While we were in Germany, we took a day trip to the Gasometer Oberhausen – a former gas storage cylinder in the heart of the former industrial heartland of the Ruhr valley, now converted into an exhibition space. The current exhibition is Das zerbrechliche Paradies – The Fragile Paradise – an exhibition about the climate emergency and the impact of humanity on the planet.

The bottom level of the gasometer leaned heavily into the “paradise” theme. A circular arrangement of various biomes – desert, rainforest, ocean, urban etc – and photographs of the landscapes, plants and animals found there. Many of the photos you’d probably recognise from other sources and some are particularly famous.

(Photo: Ellen Dalzell)

Once you’ve settled in to the wondrous beauty of the Earth you move up to the second floor where things take a bit of a thematic turn with a semi-ordered scattering of photos of ravaged ecosystems, poached animal corpses, maps of global shipping and infrastructure lanes and illustrations of solutions like urban farms and sustainable transport.

(Photo: Ellen Dalzell)

I’ll be honest, the second floor isn’t as dismissible as the above might suggest – photos of suffering animals and people hit as they always should – but the whole floor plays more as a bombardment to the senses and emotions rather than a coherent narrative of “fragility”.

There is one corner (well...one segment? of the gas cylinder that looks at the industrial hellscape of the post-war Ruhr and how the decline of the sector has resulted in a massive scheme to restore much of the area to nature. I’d love to learn more about that deindustrialisation process, how “just” the transition was for the 30,000 workers of the area and what parallels, comparisons and contrasts can be drawn with Scotland’s own deindustrialisation in areas such as Ravenscraig. If anyone can point me towards any good resources, please let me know.

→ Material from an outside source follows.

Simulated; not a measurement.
{"formula": "Bi2Sb2Te3Se3", "space_group": "R3m", "property": "second-order optical susceptibility", "method": {"name": "r²SCAN perturbation theory to third order, for the electrons at low frequency with the ions held, on the structure from r²SCAN+rVV10", "program": "The DFT code, with our own scripts for the figures over directions", "known_error": "The error of these figures isn't known, since our tests against measurement counted no such run."}, "notes": ["The response has local fields but no excitons, and keeps r²SCAN's own gap, which is about 0.4 eV on its k-mesh, though a mesh can miss the band edges.", "If spin–orbit coupling, which this response leaves out, makes the real gap narrower than r²SCAN's is without it, the electrons' response is probably larger, and if it closes or inverts the gap these values don't hold.", "Where a cation has a lone pair, as Pb, Bi and Sn can, r²SCAN can greatly overstate the polar distortion, as it did in PbTiO₃ and Sn₂P₂S₆.", "The remaining notes are on the crystal's structure and ground state.", "The ground state's two gaps alone don't show whether spin–orbit coupling has inverted the bands.", "Without spin–orbit coupling, the gap in r²SCAN+rVV10 of a compound of Pb, Bi or Po can be far wider than the real one, as it is in PbTe and Bi₂Te₃.", "With spin–orbit coupling a gap in r²SCAN+rVV10 is usually too narrow, unless the bands are inverted, so it needn't be nearer the real one than the gap without."], "caution": "Some of these results are doubtful; see the notes after them.", "structure": {"cell": {"a": 4.212, "c": 60.521}, "sites": [["Bi", "3a", 0, 0, 0], ["Bi", "3a", 0, 0, 0.4959], ["Sb", "3a", 0, 0, 0.1018], ["Sb", "3a", 0, 0, 0.6058], ["Te", "3a", 0, 0, 0.1924], ["Te", "3a", 0, 0, 0.4069], ["Te", "3a", 0, 0, 0.9106], ["Se", "3a", 0, 0, 0.3023], ["Se", "3a", 0, 0, 0.6919], ["Se", "3a", 0, 0, 0.7984]], "relaxed_in": "r²SCAN+rVV10", "starting_structure": "a calculated one from the Materials Project"}, "values": {"powder_d_pm_per_V": null, "largest_d_with_pump_and_harmonic_polarised_alike_pm_per_V": null}, "ground_state": {"method": "r²SCAN+rVV10", "program": "dft", "energy_above_hull_meV_per_atom": 2, "magnetic_order": "none"}, "notes_on_the_results": {"notes": ["This run failed a check, so its figures are only in these notes, as calculated, and aren't given as values. In r²SCAN+rVV10 the least direct gap is only 0.40 eV, under our limit of 0.7 eV, below which a response of third order depends strongly on the gap, and may not be converged.", "d = χ⁽²⁾/2 in pm/V, with x along a and z along c: d₂₂ = +524, d₃₁ = −378, d₃₃ = −71.8, and symmetry gives the rest.", "Kurtz and Perry's root mean square over orientations, as for a powder, is 525 pm/V. With the pump and its harmonic polarised alike, d reaches 789 pm/V, at θ = 66° from z and φ = 30° from x.", "The electrons' refractive index at low frequency is 5.110 for light polarised across c and 3.957 along it. Miller's ratio, the powder's d over the cube of the mean susceptibility of 21.6, is 0.052 pm/V. The run bounds its own numerical error at 0.22 pm/V in an entry of d."]}, "run_times": {"this_property": ["r²SCAN DFPT Raman tensors and χ⁽²⁾ with their ground state (10 atoms, 49 k-points, 1,323-point k-mesh for the density and further k-points of its own for the field's response): 2.5 h on 16 vCPUs (Intel Xeon)."]}}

I wonder if that theme of “changing landscapes” would have worked better than the otherwise isolated snapshots of the floor. Be it “Before” and “After” shots of melting glaciers or urban encroachment into rainforests or, like the Ruhr segment, shots of rewilded areas, motorways turned into parks and cycle lanes or the actual impact of some of the technical solutions presented in the exhibition.

(Photo: Ellen Dalzell)

My overall impression of the exhibition was that it was perhaps a decade or so out of date. It gave the impression of still trying to convince people that the climate emergency was happening rather than trying to work out how to solve the challenges it raises. As a planet, we’re well past the point of deciding if action should be taken and even some way past the point of debated what kind of action should be taken. We need to start solving the climate emergency and we need to be doing it at scale. The entire planet needs to undergo a system change no less profound as the one that the Ruhr valley has undergone over the past century.

I completely understand that this art exhibition was perhaps not for “me”. As an environmental activist, I’m already convinced by its message and as a policy campaigner I’m probably already well ahead of the bleeding edge of the list of actions that need to be put in place – even compared to many other environmental activists. If the average member of the public isn’t as completely enveloped by climate science and politics as I am that’s probably a reflection on my strange life rather than anything derogatory about anyone else.

But I worry if, given the timescales involved now, the average member of the public can’t be pulled up to where we are any faster than exhibitions like this one would. As with Robin McAlpine’s impressions of COP26, I wonder if even the people on the inside really “get” what the climate emergency actually means. If that’s the case then the “average member of the public” doesn’t stand much of a chance of understanding how much their lives will have to change (for the better – if we do things right) over the next few years and decades and that will compromise democracies like Germany and Scotland as they seek the political will and capital to make those changes.

This isn’t, I must stress, the fault of the public. Instead, it’s on us in the environmental movement to ensure that our message is heard and absorbed. The fault, if there is any, lies not with the students – but with the teachers.